If the idea of eating waste seems unappealing, let’s start with taking that word off the table. Much of what we throw away is, in fact, not waste at all. All it takes is a bit of awareness, an open mind and passion in the kitchen. Even things not classified as food can be delectable if treated right, take dandelions for example, every part of this plant is edible – root to flowers, raw or cooked. From making wine, salads, and frying the entire flowers, this weed is legal. And delicious. With a slightly bitter flavour reminiscent of radicchio or endive, it is low in calories and so good for you. Most likely, a delicious addition to your cooking repertoire lurks in your garden right now!
There is probably already a world of possibility in your refrigerator, especially if you shop at the farmer’s market where they retain the leaves, stalks and roots of the produce. Go have a look in your fridge, have broccoli in there? Next time, save what you usually throw, peel the outer layer of the stalk, slice it up and take a bite. What you’ll find is a nutritious crunchy snack without the need for a dip even. Alternately you can add the sliced stalk, along with the leaves to your stir fry. The leaves can be treated the same way as kale, crisp them up in the oven, and you have a snack from what would have ended up of no use to anyone.
Most root vegetables, such as carrots, beets and radishes have green tops beckoning you from their roost at the market, yet they’re promptly snapped off and thrown into the compost heap once you get home. These greens are delicious additions to salads and pastas, and can even be used to make pesto. The thing to keep in mind is flavour, for example, turnip greens are probably best cooked, while you can munch on raw beet greens in a salad as you do some deep thinking.
With so many cooks and chefs embracing vegetables and fruits in their entirety, inspiration is just a click away. Onion skins can be used for colour and flavour in stocks. Speaking of stock, it is the best way to get the maximum out of your meat and veggies in one go. Bung in the bones collected from a few sunday roasts (they can be frozen until you have enough), add in peels from vegetables, add roots of herbs, basically almost everything you’d have swept off the kitchen counter. Then just add water, as they say. What you have is a massive punch of flavour, any day of the week. A top tip is to freeze stock in ice cube trays to allow a meal for one to be as easy and accessible as it should be. Cook your quinoa in it, add a cube to a quick stir fry, be creative.

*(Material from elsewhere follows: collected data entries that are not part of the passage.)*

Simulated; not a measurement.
{"formula": "Y8CoAu2", "space_group": "C2/m", "property": "a calculation that gave no result", "of": {"calculation": "a calculation of field gradients", "settings": {"element": "Au", "spin_orbit": false}}, "method": {"name": "a calculation of field gradients, for the crystal as relaxed in r²SCAN", "program": "dft"}, "notes": ["The remaining notes are on the crystal's structure and ground state.", "r²SCAN puts the magnetic metals Cr, Fe and Co too low in energy beside many of their compounds, so one that has been made can seem unstable, most of all where that element is among its competing phases.", "r²SCAN can give a metal moments that are too large, or that the real one lacks, and can choose the wrong order."], "caution": "The crystal's structure or ground state is in some doubt; see the notes after the results.", "structure": {"cell": {"a": 17.503, "b": 5.155, "c": 6.79, "beta": 106.5}, "sites": [["Y", "4i", 0.09, 0, 0.4396], ["Y", "4i", 0.1617, 0, 0.9671], ["Y", "4i", 0.2997, 0, 0.6886], ["Y", "4i", 0.47, 0, 0.2101], ["Co", "2a", 0, 0, 0], ["Au", "4i", 0.3129, 0, 0.2798]], "relaxed_in": "r²SCAN", "starting_structure": "a guess, made by putting other elements into a known structure and scaling its cell"}, "ground_state": {"method": "r²SCAN", "program": "dft", "energy_above_hull_meV_per_atom": 41, "magnetic_order": "antiferromagnetic", "kind_of_order_is_decided_in_this_method": false}, "notes_on_the_results": {"notes": ["The electrons settled in another state when they were calculated again.", "The remaining notes are on the crystal's structure and ground state.", "The magnetic order is undecided, since the lowest states are too close to rank with confidence."]}, "run_times": {"this_calculation": ["r²SCAN single point with electric field gradients, 4 runs (22 atoms, spin-polarised, 800 eV cutoff): from 9.4 min (168 k-points) to 40 min (336 k-points) on 16 vCPUs (AMD EPYC), summing to 71 min."]}}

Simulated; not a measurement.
{"formula": "Sr5Ca5Bi6", "space_group": "Amm2", "property": "band gap", "method": {"name": "HSE06, without phonons or spin–orbit coupling", "program": "dft", "known_error": "In our tests HSE06 closed several narrow gaps, of up to 0.3 eV, and an optical one of 0.75 eV. A zero can also be false where the real crystal has a lower symmetry."}, "caution": "The crystal's structure or ground state is in some doubt; see the notes after the results.", "values": {"band_gap_eV": 0.0}, "structure": {"cell": {"a": 7.172, "b": 16.32, "c": 9.487}, "sites": [["Sr", "2a", 0, 0, 0], ["Sr", "4d", 0, 0.1245, 0.3783], ["Sr", "4e", 0.5, 0.1255, 0.127], ["Ca", "2b", 0.5, 0, 0.5084], ["Ca", "8f", 0.25, 0.1663, 0.7512], ["Bi", "2a", 0, 0, 0.6468], ["Bi", "2b", 0.5, 0, 0.8551], ["Bi", "4d", 0, 0.1971, 0.056], ["Bi", "4e", 0.5, 0.1924, 0.4514]], "relaxed_in": "r²SCAN+rVV10", "starting_structure": "a calculated one from the Alexandria database"}, "ground_state": {"method": "r²SCAN+rVV10", "program": "dft", "energy_above_hull_meV_per_atom": 15, "band_gap_eV": 0.0, "band_gap_with_spin_orbit_eV": 0.0, "magnetic_order": "ferromagnetic", "kind_of_order_is_decided_in_this_method": false}, "notes_on_the_results": {"notes": ["The valence and conduction bands overlap, by at least 0.16 eV.", "It isn't counted as a half-metal in HSE06: the majority spin has a gap of 0.19 eV, but the Fermi level lies at or beyond its lower edge.", "The remaining notes are on the crystal's structure and ground state.", "The magnetic order is undecided, since a rougher run with opposed spins, which are slight within the atomic spheres, ended near or below parallel spins and wasn't followed up. DFT often gives a metal weak moments that the real one lacks, so this one's may not be real.", "The ground state's bands, in r²SCAN+rVV10, touch or overlap only slightly, and that functional can close a real gap."]}, "run_times": {"this_property": ["HSE06 single point with band energies (16 atoms, 36 k-points, bands at 5 k-points, spin-polarised): 64 s on 32 vCPUs (AMD EPYC)."]}}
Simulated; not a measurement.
{"formula": "C4H6S3", "space_group": "P2_1/c", "property": "orbital make-up of the electronic states", "method": {"name": "r²SCAN+rVV10, with Löwdin's projections of the states", "program": "our DFT code", "known_error": "In our tests on 61 crystals, our DFT code and VASP agreed within 0.05 eV on a centre and 1 point on a share nine times in ten, but another choice of orbitals often changes a share by 10 to 60% of itself, and typically moves a centre by 0.1 eV, or by 0.3 for an early metal's d and 0.7 for a metal's p."}, "notes": ["Our DFT code projects the states on free atoms' orbitals, made orthogonal by Löwdin's method, and our own script averages over energy, so counts and shares are approximate.", "A shell's centre is the mean energy of the middle 80% of its filled states, over all its element's atoms, and its marks are the means around their 10% and 90% points. Its count includes its share of the bonds, so a formally empty shell has one too.", "Energies are from the valence-band top, and states are counted down to −12 eV, or −17 for C 2p and S 3p. A shell may have gaps between its marks, so its centre is a mean and needn't be a level. Weight in a distant band can pull a mark far out, and the centre too.", "The shares of the highest filled and the lowest empty state are means over any states that are degenerate with them. Those within 0.3 eV can differ, since a flatter band nearby can outweigh that state.", "The rest of the states lies in shells that aren't named, such as most elements' outer s, or in no orbital, as between the atoms.", "The remaining notes are on the crystal's structure and ground state.", "In a crystal of molecules, the gap in r²SCAN+rVV10 was typically 35 to 45% narrower than by G₀W₀ in our tests."], "values": {"filled_shells": {"C 2p": {"electrons_per_atom": 3.2, "centre_eV": null, "lower_mark_eV": null, "upper_mark_eV": -2.8}, "H 1s": {"electrons_per_atom": 0.7, "centre_eV": -5.55, "lower_mark_eV": -10.5, "upper_mark_eV": -2.5}, "S 3p": {"electrons_per_atom": 4.1, "centre_eV": -2.57, "lower_mark_eV": -7.5, "upper_mark_eV": -0.2}}, "shares_within_0.3_eV_of_the_valence_band_top_percent": {"S 3p": 90, "C 2p": 5, "H 1s": 1, "the rest": 3}, "shares_within_0.3_eV_of_the_conduction_band_bottom_percent": {"S 3p": 46, "C 2p": 43, "H 1s": 3, "the rest": 9}, "shares_of_the_highest_filled_state_percent": {"S 3p": 91, "C 2p": 6, "H 1s": 1, "the rest": 2}, "shares_of_the_lowest_empty_state_percent": {"C 2p": 45, "S 3p": 43, "H 1s": 2, "the rest": 10}}, "structure": {"cell": {"a": 5.894, "b": 10.232, "c": 11.877, "beta": 120.34}, "sites": [["C", "4e", 0.0033, 0.0209, 0.2988], ["C", "4e", 0.1672, 0.0632, 0.24], ["C", "4e", 0.2102, 0.545, 0.6662], ["C", "4e", 0.3665, 0.6937, 0.8975], ["H", "4e", 0.0326, 0.6024, 0.1529], ["H", "4e", 0.0248, 0.5885, 0.5921], ["H", "4e", 0.0611, 0.1418, 0.1705], ["H", "4e", 0.1865, 0.0185, 0.7754], ["H", "4e", 0.314, 0.5086, 0.6181], ["H", "4e", 0.3543, 0.1041, 0.315], ["S", "4e", 0.1609, 0.6007, 0.9281], ["S", "4e", 0.4202, 0.6766, 0.769], ["S", "4e", 0.4673, 0.1869, -0.0034]], "relaxed_in": "r²SCAN+rVV10", "starting_structure": "a measured one from the Crystallography Open Database"}, "ground_state": {"method": "r²SCAN+rVV10", "program": "our DFT code", "energy_above_hull_meV_per_atom": 113, "magnetic_order": "none"}, "notes_on_the_results": {"notes": ["Part of C 2p lies far down, among the s bands, which pull its lower mark down to −11.9 eV, and can pull its centre too, which comes out at −5.73 eV, so neither is given as a value."]}, "run_times": {"this_property": ["Our DFT code, r²SCAN+rVV10 single point with density of states (52 atoms, 45 k-points, 360-point k-mesh for the density of states): 2.4 min on 16 vCPUs (Intel Xeon)."]}}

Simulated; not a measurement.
{"formula": "Rh2NiGe", "space_group": "Fm-3m", "property": "magnetic moments under pressure", "method": {"name": "r²SCAN, from cells of slightly less and more volume with the shape and atoms relaxed, at 0 K", "program": "dft", "known_error": "In our tests of r²SCAN on three strongly magnetic metals, the net moment's fall with pressure was within 12% of the measured one in two of them, but three times too small in YFe₂, and in 29 crystals whose d ln m/d ln V was 1 or more, another meta-GGA found no magnetic order in half, and typically differed by a factor of two in the rest."}, "notes": ["The remaining notes are on the crystal's structure and ground state.", "r²SCAN can give a metal moments that are too large, or that the real one lacks, and can choose the wrong order."], "caution": "The crystal's structure or ground state is in some doubt; see the notes after the results.", "values": {"log_moment_slope_with_log_volume": 1.08, "hydrostatic_bulk_modulus_GPa": 222}, "structure": {"cell": {"a": 5.928}, "sites": [["Rh", "8c", 0.25, 0.25, 0.25], ["Ni", "4a", 0, 0, 0], ["Ge", "4b", 0.5, 0.5, 0.5]], "relaxed_in": "r²SCAN", "starting_structure": "a calculated one from the Alexandria database"}, "ground_state": {"method": "r²SCAN", "program": "dft", "energy_above_hull_meV_per_atom": 28, "magnetic_order": "antiferromagnetic"}, "notes_on_the_results": {"notes": ["With 2% less and more volume (steps of 0.02 in ln V), and the shape and atoms relaxed, in the same magnetic order, the pressure changes by +4.66 and −4.22 GPa, which is a bulk modulus of 222 GPa.", "The integral of the spin density's size, which is 0.41 μB per atom, changes by −2.23% when squeezed and by +2.09% when stretched, so d ln m/d ln V is 1.08.", "The remaining notes are on the crystal's structure and ground state.", "In its magnetic order, a distortion strains the crystal by up to 0.6% and shifts atoms by up to 0.06 Å, which is averaged out in the structure that is given."]}, "run_times": {"this_property": ["r²SCAN relaxation in a fixed cell, 5 runs (16 atoms, 432 k-points, spin-polarised): from 39 s to 61 s (both of those: 2 steps) on 16 vCPUs (Intel Xeon), summing to 4.3 min."]}}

There are even options which may seem outrageous at the outset, such as egg shells. With a good scrub, crushed and baked in the oven, they can be your next source of calcium. Don’t worry though if it sounds unpalatable at this point, as with everything, it’s best to start somewhere. Try the broccoli stalks. The choices are astoundingly vast, all it takes is a healthy bit of research and you could be well on the way to eating much better for half the price!